Introduction to Python Iterators

Python is built for readability and expressiveness. And when it comes to repeating actions or looping through data, iterators power some of Python’s most elegant features. If you’ve used a for loop in Python, you’ve already touched iterators — you just may not have realized it.

What Is an Iterator?

An iterator is an object that represents a stream of data — it returns one item at a time when you call next() on it. The iterator remembers where it left off and continues from there, making it highly efficient for looping over large datasets or infinite sequences.

Iterable vs Iterator

Before diving deeper, let’s differentiate between two terms:

• Iterable: An object capable of returning its members one at a time. Example: lists, strings, tuples.
• Iterator: An object which implements the __iter__() and __next__() methods. It produces values one at a time using next().

Creating an Iterator

Let’s see a simple example where we manually use an iterator.

numbers = [10, 20, 30]
iterator = iter(numbers)

print(next(iterator))  # Step 1
print(next(iterator))  # Step 2
print(next(iterator))  # Step 3

10
20
30

What Happens If You Go Too Far?

Once the iterator is exhausted, calling next() again raises a StopIteration exception.

iterator = iter([1])
print(next(iterator))
print(next(iterator))  # Raises StopIteration

1
Traceback (most recent call last):
  ...
StopIteration

Using Iterators in Loops

Typically, we don’t use next() manually.
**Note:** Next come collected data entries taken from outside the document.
Relaxed structures from a DFT study of these cases:
- (1-ethyl-1,4-cyclohexadiene)(ethylbenzene)ruthenium adsorbed on a full inhibitor layer of acetylacetone (enol) (bound by Hacac + NH2* → C5H7O2* + NH3; 3.4 per nm²) on amorphous Si3N4 with 4.3 NH2 and 4.3 NH per nm²
- the reaction [C5H7O2]* + Ru(PhEt)(Et-chd) → [C5H7O2]Ru(PhEt)* + Et-chd (Ru(PhEt)(Et-chd) = (1-ethyl-1,4-cyclohexadiene)(ethylbenzene)ruthenium) at a full inhibitor layer of acetylacetone (enol) (bound by Hacac + NH2* → C5H7O2* + NH3; 3.4 per nm²) on amorphous Si3N4 with 4.3 NH2 and 4.3 NH per nm²
- the reaction Ru(PhEt)(Et-chd) → Ru(PhEt)* + Et-chd (Ru(PhEt)(Et-chd) = (1-ethyl-1,4-cyclohexadiene)(ethylbenzene)ruthenium) at a full inhibitor layer of acetylacetone (enol) (bound by Hacac + NH2* → C5H7O2* + NH3; 3.4 per nm²) on amorphous Si3N4 with 4.3 NH2 and 4.3 NH per nm²
- the reaction N-H* + Ru(PhEt)(Et-chd) → N-Ru(Et-chd)(PhEt·H)* (Ru(PhEt)(Et-chd) = (1-ethyl-1,4-cyclohexadiene)(ethylbenzene)ruthenium) at a full inhibitor layer of acetylacetone (enol) (bound by Hacac + NH2* → C5H7O2* + NH3; 3.4 per nm²) on amorphous Si3N4 with 4.3 NH2 and 4.3 NH per nm²
- (1-ethyl-1,4-cyclohexadiene)(ethylbenzene)ruthenium adsorbed on a full inhibitor layer of acetylacetone (enol) (bound by Hacac + NH2* → C5H7O2* + NH3; 3.4 per nm²), less one molecule per cell, on amorphous Si3N4 with 4.3 NH2 and 4.3 NH per nm²
- the reaction Ru(PhEt)(Et-chd) → Ru(PhEt)* + Et-chd (Ru(PhEt)(Et-chd) = (1-ethyl-1,4-cyclohexadiene)(ethylbenzene)ruthenium) at a full inhibitor layer of acetylacetone (enol) (bound by Hacac + NH2* → C5H7O2* + NH3; 3.4 per nm²), less one molecule per cell, on amorphous Si3N4 with 4.3 NH2 and 4.3 NH per nm²
- the reaction N-H* + Ru(PhEt)(Et-chd) → N-Ru(Et-chd)(PhEt·H)* (Ru(PhEt)(Et-chd) = (1-ethyl-1,4-cyclohexadiene)(ethylbenzene)ruthenium) at a full inhibitor layer of acetylacetone (enol) (bound by Hacac + NH2* → C5H7O2* + NH3; 3.4 per nm²), less one molecule per cell, on amorphous Si3N4 with 4.3 NH2 and 4.3 NH per nm²
- the reaction [C5H7O2]* + Ru(PhEt)(Et-chd) → [C5H7O2]Ru(PhEt)* + Et-chd (Ru(PhEt)(Et-chd) = (1-ethyl-1,4-cyclohexadiene)(ethylbenzene)ruthenium) at a full inhibitor layer of acetylacetone (enol) (bound by Hacac + NH2* → C5H7O2* + NH3; 3.4 per nm²), less one molecule per cell, on amorphous Si3N4 with 4.3 NH2 and 4.3 NH per nm²

They can include metastable forms and reference structures, such as a clean host or a free molecule. Learned potentials proposed many of the starting structures, and made any amorphous part.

Instead, we let Python handle it through a for loop:

for char in "Hi":
    print(char)

H
i

Behind the scenes, Python does:

1. Calls iter("Hi")
2. Calls next() until StopIteration is raised

Custom Iterator Class

You can create your own iterator by defining a class with __iter__() and __next__() methods.

class Counter:
    def __init__(self, limit):
        self.limit = limit
        self.current = 0

    def __iter__(self):
        return self

    def __next__(self):
        if self.current >= self.limit:
            raise StopIteration
        value = self.current
        self.current += 1
        return value

count_up_to_3 = Counter(3)
for number in count_up_to_3:
    print(number)

0
1
2

Checks and Best Practices

• Always check whether the object is iterable using hasattr(obj, '__iter__')
• Never call next() blindly unless you handle StopIteration using a try-except block
• Use iterators when working with large or infinite data to avoid memory bloat

How to Verify If an Object Is an Iterator?

from collections.abc import Iterator

print(isinstance(iter([1, 2, 3]), Iterator))  # True
print(isinstance([1, 2, 3], Iterator))        # False

True
False

Summary

Python iterators offer a powerful way to work with sequences efficiently. Understanding how they work under the hood gives you greater control and performance in your programs.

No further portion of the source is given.